On April 22, the world marked the 45th anniversary of Earth Day, established in 1970 to draw attention to environmental challenges. Never have those challenges been greater or more urgent than they are today. The combination of climate change, erosion of biodiversity and depletion of natural resources is propelling the planet toward a tipping point, beyond which objectives like sustainable development and poverty reduction will be more difficult than ever to achieve.
Since 1970, scientists have learned not only that human activity is the primary driver of environmental change on Earth, but also that it is pushing the planet beyond its natural limits. If we do not make big changes fast, the results could be devastating.
Global leaders seemed to recognize this when they agreed five years ago to limit global warming during this century to 2°C above pre-industrial levels — the threshold beyond which we risk triggering more devastating consequences of climate change. However, strong action to reduce greenhouse-gas emissions has not been taken. On the contrary, emissions have increased markedly; as a consequence, last year was the hottest year on record.

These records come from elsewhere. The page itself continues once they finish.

Calculated properties

Crystal & Symmetry & Case & Functional & Theoretical direct band gap [eV] \\
\hline
CdPo & F4̄3m & (110) face, thickness t = 7.1 Å & TASK & 1.821 \\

formula; space group; theory; E_form [eV per atom]
Co5Ir; P-62m; DFT-r2SCAN; 0.0
LaOPb; P4/nmm; DFT-r2SCAN; -2.3
NiPt4Rh3; I4/mmm; DFT-r2SCAN; 0.0
MnRbSe2Tl; C2/m; r2SCAN+rVV10; -0.9
C16H12Cl2O2; P-1; r2SCAN+rVV10; -0.1
Co6Ti5Zr; Cmmm; DFT-r2SCAN; -0.4
HoMn6Sn6; P6/mmm; DFT-r2SCAN; -0.2
Br6Li2NaTi; P1; r2SCAN+U+rVV10; -1.6
Sc8CoPt2; C2/m; DFT-r2SCAN; -0.6
Ba6Er2Ga4O15; P2/c; DFT-r2SCAN; -2.9
Cu4In2ScTi; P4/mmm; DFT-r2SCAN; -0.3
CaNi2Si4Y; Amm2; DFT-r2SCAN; -0.7
Fe3MnRh4; P4/mmm; DFT-r2SCAN; -0.3
Cu3Y; Pmmn; DFT-r2SCAN; -0.2
Ag2LiSbSe4; I-4; r2SCAN+rVV10; -0.4
Ba2CrO6Y; Fm-3m; r2SCAN+U; -2.9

{"formula": "monoclinic MoSeTe", "sg": "C2/m, no. 12", "xc": "rev-vdW-DF2", "enthalpy of formation [eV atom⁻¹]": -0.4}
{"formula": "trigonal Pb7HgSe7Te", "sg": "P3m1, no. 156", "xc": "PET-OMat-S (machine-learned potential)", "enthalpy of formation [eV atom⁻¹]": -0.4}
{"formula": "trigonal VNb2CN2", "sg": "P-3m1, no. 164", "xc": "TPSS", "enthalpy of formation [eV atom⁻¹]": -0.9}
{"formula": "tetragonal Co2CuAl", "sg": "P4/mmm, no. 123", "xc": "rev-vdW-DF2", "remark": "doubtful: it includes the strain energy of another functional's geometry", "enthalpy of formation [eV atom⁻¹]": -0.2}
{"formula": "trigonal TiSn2S6", "sg": "P-31m, no. 162", "xc": "r2SCAN+rVV10", "enthalpy of formation [eV atom⁻¹]": -0.8}
{"formula": "hexagonal MgZrPd2", "sg": "P6_3/mmc, no. 194", "xc": "vdW-DF-cx", "enthalpy of formation [eV atom⁻¹]": -0.6}
{"formula": "orthorhombic Hg2SnSTeSe", "sg": "Cmcm, no. 63", "xc": "r2SCAN+rVV10", "remark": "doubtful: it includes the strain energy of another functional's geometry", "enthalpy of formation [eV atom⁻¹]": -0.2}
{"formula": "orthorhombic Hf3Zr2In3", "sg": "Immm, no. 71", "xc": "r2SCAN meta-GGA", "enthalpy of formation [eV atom⁻¹]": -0.3}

The world is now on track to deplete its remaining “budget” for carbon dioxide emissions, which now amounts to less than 907.2 billion tonnes, in just 25 years. The result would be catastrophic changes like unmanageable sea-level rises, devastating heat waves and persistent droughts that create unprecedented challenges in terms of food security, ecosystems, health and infrastructure. Unsurprisingly, the poorest and most vulnerable will be the hardest hit.
We must change course. Earth Day should serve as a reminder — and, indeed, a catalyst — of what the world really needs: strong and sustained action. Fortunately, this year may mark the beginning of just such a change for the better.
This year, world leaders will meet three times to chart a new path for our planet. In July, they will meet in Addis Ababa, Ethiopia, for the Conference on Financing for Development. In September, they will convene to approve the Sustainable Development Goals, which will guide development efforts until 2030. And in December, they will head to Paris to negotiate a new global climate agreement.
The outcomes of these meetings will shape this generation’s legacy for the natural environment and economic growth and development. By decarbonizing the global economy and limiting climate change, world leaders can unleash a wave of innovation, support the emergence of new industries and jobs and generate vast economic opportunities.
It is up to all of us to encourage political leaders to do what is needed to secure such an outcome. Just as we demand that our governments address risks associated with terrorism or epidemics, we should put concerted pressure on them to act now to preserve our natural environment and curb climate change.
Here, the scientific community has a special responsibility to share their research and its potential implications. That is why I and the 16 other scientists of the Earth League — representing world-leading academic institutions like the Potsdam Institute on Climate Impact Research, the Earth Institute, Tsinghua University and the Stockholm Resilience Centre — have released the “Earth Statement,” which sets out the eight essential elements of a successful global climate deal, to be reached in Paris in December:
‧ First, the agreement must reinforce countries’ commitment to limit global warming to below 2°C.
‧ Second, the agreement needs to recognize the remaining global budget for carbon dioxide emissions.
‧ Third, the agreement should lay the foundation for a fundamental transformation of the economy, with deep decarbonization beginning immediately, in order to create a zero-carbon society by about 2050.
‧ Fourth, all 196 countries in the UN Climate Convention must formulate an emissions pathway consistent with deep decarbonization, with richer countries taking the lead.
‧ Fifth, countries must promote innovation in clean technologies and ensure universal access to existing technological solutions.
‧ Sixth, governments must agree to support adaptation to climate change and to address the loss and damage associated with it.
‧ Seventh, the agreement must include provisions to safeguard carbon sinks and vital ecosystems.
‧ Eighth, to help developing countries fight climate change, donors need to provide additional support at a level at least comparable to current global development aid.
The good news is that these eight objectives are realistic and achievable; indeed, some progress is already being made. Last year, total carbon dioxide emissions from the energy sector remained unchanged year on year for the first time (in the absence of an economic downturn). And recent reports show that emissions in China, the world’s largest emitter of greenhouse gases, also did not increase from 2013 to last year.
The tide is turning. Decarbonization has already begun, and the appeal of a fossil-fuel-free world is growing — not only because it would limit climate change, but also because it would be more technologically advanced, democratic, resilient, healthy and economically dynamic. This is the right time to move fully onto a more sustainable, zero-carbon path.
With the right global deal, the world could finally do just that. For the sake of the planet, and the people who depend on it, let us make this year Earth Year.
Johan Rockstrom is professor of global sustainability at Stockholm University.